Soapbox by Corinne Smith
When the O-Train’s maiden voyage launched Ottawa’s light rail service last week, critics took careful notes.
They’ve been practicing for months, taking to task the fumbles and mishaps marking preparations for the O-Train.
First, there was the cost. The OC Transpo pilot project, featuring an eight-kilometre rail with five stops, is running $2.4 million over its $24 million budget.
Then the train was late. Safety concerns and driver training delayed the summer launch, setting it back to last week.
And then there’s the route itself. Dubbed “the train to nowhere” by its opponents, the north-south line that runs from Greenboro to Bayview, they point out, doesn’t service areas hit hardest by traffic.
The congested downtown core is at least a bus ride away from any light rail station, critics say. They are concerned about Kanata and Orleans, suburbs connected to the city only by the Queensway. Will people drive to a light rail station? If they do, how will that help the rush hour east-west artery clog?
Now, critics will turn on the O-Train’s likely growing pains as proof of its “failure.”
Perhaps bus routes will share their ridership with the new light-rail route, instead of increasing public transit use. Maybe the Ottawa winter will tax the trains, hiking maintenance and repair costs.
But when light rail naysayers do the math and conclude that it will fail, they just don’t get it.
They don’t see what the O-Train means to Ottawa, because we’re not used to smart urban planning, public transit that works.
Ottawa’s history shows why we are not used to innovation and imagination. A system of streetcars once connected downtown neighbourhoods until city officials scrapped it over 40 years ago.
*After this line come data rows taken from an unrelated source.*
Calculated properties

Compound & Symmetry & System & Functional & Remark & ΔE$_{sub}$ [eV] \\
\hline
ZrNbNO3 & P21 & Hf substituting for Zr, 1 in 4 & r²SCAN & - & -0.2 \\
Mg$_3$Cd$_2$HgS$_6$ & P3m1, trigonal & $\mathrm{Li_{Hg}}$, 1 in 4 & HSE06 & doubtful: it includes the strain energy of another functional's geometry & -0.5 \\
pyrite-type PdN$_2$ & - & $\mathrm{Br_{N}}$, 1 in 32 & LDA & doubtful: it includes the strain energy of another functional's geometry & 3.5 \\
kagome metal KV$_3$Sb$_5$ & - & $\mathrm{Ga_{Sb}}$ (6-fold site), 1 in 15 & OFR2 & - & -0.1 \\
GeCu$_2$O$_4$ & Fddd, orthorhombic & $\mathrm{W_{Cu}}$, 1 in 8 & r²SCAN & - & -0.8 \\
SbTeSe & C2/m, monoclinic & $\mathrm{Pb_{Sb}}$, 1 in 12 & LDA & doubtful: it includes the strain energy of another functional's geometry & 0.0 \\
Mn$_4$Ir$_7$Ge$_6$ & Im-3m, cubic & $\mathrm{Ag_{Ir}}$ (6-fold site), 1 in 14 & r²SCAN & not the ground state & 2.5 \\
Te & Pm-3m, cubic & $\mathrm{In_{Te}}$, 1 in 64 & PBEsol+D3(BJ) & doubtful: it includes the strain energy of another functional's geometry & -0.4 \\
TaRhCo$_4$ & F-43m, cubic & $\mathrm{Mo_{Ta}}$, 1 in 4 & MACE-MPA-0 (machine-learned potential) & - & 1.1 \\
AgCu2PS4 & Pmn21 & Br substituting for S (site 1 of 3), 1 in 16 & mBEEF & doubtful: it includes the strain energy of another functional's geometry & 0.9 \\
ZnAl$_5$S$_8$ & F-43m, cubic & $\mathrm{Se_{S}}$ (next to 3 Al and 1 Zn), 1 in 32 & r²SCAN+SOC & - & 0.6 \\
YPd$_3$Ga$_4$ & P4/mmm, tetragonal & $\mathrm{Zn_{Ga}}$, 1 in 16 & HSE06 & - & 0.3 \\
Computed values

RPBE-D3//r2SCAN+rVV10 predicts that the NO/m-HfO₂(1̄11) adsorption system, fluorinated surface with 18.3 fluorine atoms/nm² (coverage 0.76 per nm², intact) (remark: not checked against measurements; the surface is metastable, as it has a lower form) has an adsorption energy (negative if bound) of -0.15 eV.
RPBE//rev-vdW-DF2 gives SiH₂I₂(ads) on the mixed Mo–Si termination of tetragonal MoSi₂(110) (remark: the same calculation in rev-vdW-DF2 missed its lab check) an adsorption energy (negative if bound) of -1.42 eV and a formation energy (against HI(g), SiH4(g) and H2(g)) of -2.65 eV.
rev-vdW-DF2 predicts that N2H4 adsorbed on Ru(10-11) (remark: this method missed its lab check) has an adsorption energy (negative if bound) of -1.83 eV and a formation energy (against NH3(g) and H2(g)) of 0.06 eV.
HSE06-D3//r2SCAN+rVV10 gives clean GaN(101̄0) with adsorbed O₂ (coverage 1.01 per nm², intact) (remark: not checked against measurements) an adsorption energy (negative if bound) of -0.65 eV.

First-principles data

PBEsol predicts that Cs6CuAgO2 [P-6m2] has an electron effective mass of 0.56 m_e. PBE predicts that Ti2Nb2CN3 [#139] has an average DOS within approximately ±0.4 eV of the Fermi level of 0.419 states/eV per atom. PBE gives an O dopant on a N site (ON) in w-indium mononitride (1 of 18 replaced) a ΔE_sub of -2.62 eV. LDA gives neutral antisite Se on the W sublattice (SeW) (next to 5 Se and 1 Te) in W2Mo2Se7Te [#6] (24-atom simulation cell) a calculated energy separation between the highest filled and lowest empty states of 0.000 eV. PET-OMat-S (machine-learned potential) gives Li2CuMoWO8 [P1] a bulk modulus B_0 of 79 GPa. LDA predicts that the (11-20) face of Al2PAs [#160] (7.9 Å thick layer) has a CBM depth below vacuum of 4.40 eV. PBEsol predicts that the (111) face of face-centered cubic gold (9.5 Å thick layer) has an average nearest-neighbor distance of 2.895 Å, an extent of the slab's atomic coordinates along the surface normal of 7.095 Å and a minimum nearest-neighbour distance of 2.887 Å. PBEsol gives Re3N [#187] a mean atomic volume of 12.1 Å³/atom.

Later, the city grew, and the Queensway allowing people to live in the suburbs and drive downtown.
With streetcars gone, bus service eventually took to the road. When most OC Transpo riders are asked about bus service today, they would admit the service is checkered, especially during the winter months.
Public bus service is an uphill battle in Ottawa. Heavy snowfall and treacherous driving conditions aren’t kind to bus service. Double-jointed buses ostensibly beef up service, an OC Transpo “service improvement” initiative that puts bigger vehicles on roads already strained by traffic. Road congestion wreaks havoc on bus schedules, leaving bus riders on street corners, cooling their heels as they wait for the bus that is never on time.
With Ottawa’s current public transit system, it’s no wonder people choose to drive.
So when a vision of public transit is spearheaded by a light rail line, Ottawa is entering uncharted waters.
The O-Train marks a new chapter, promising efficient public transit, not just band-aid solutions.
An expanded light rail network will transform Ottawa, providing the means for people to travel in and out of the downtown core without driving, reducing traffic we now accept with resignation.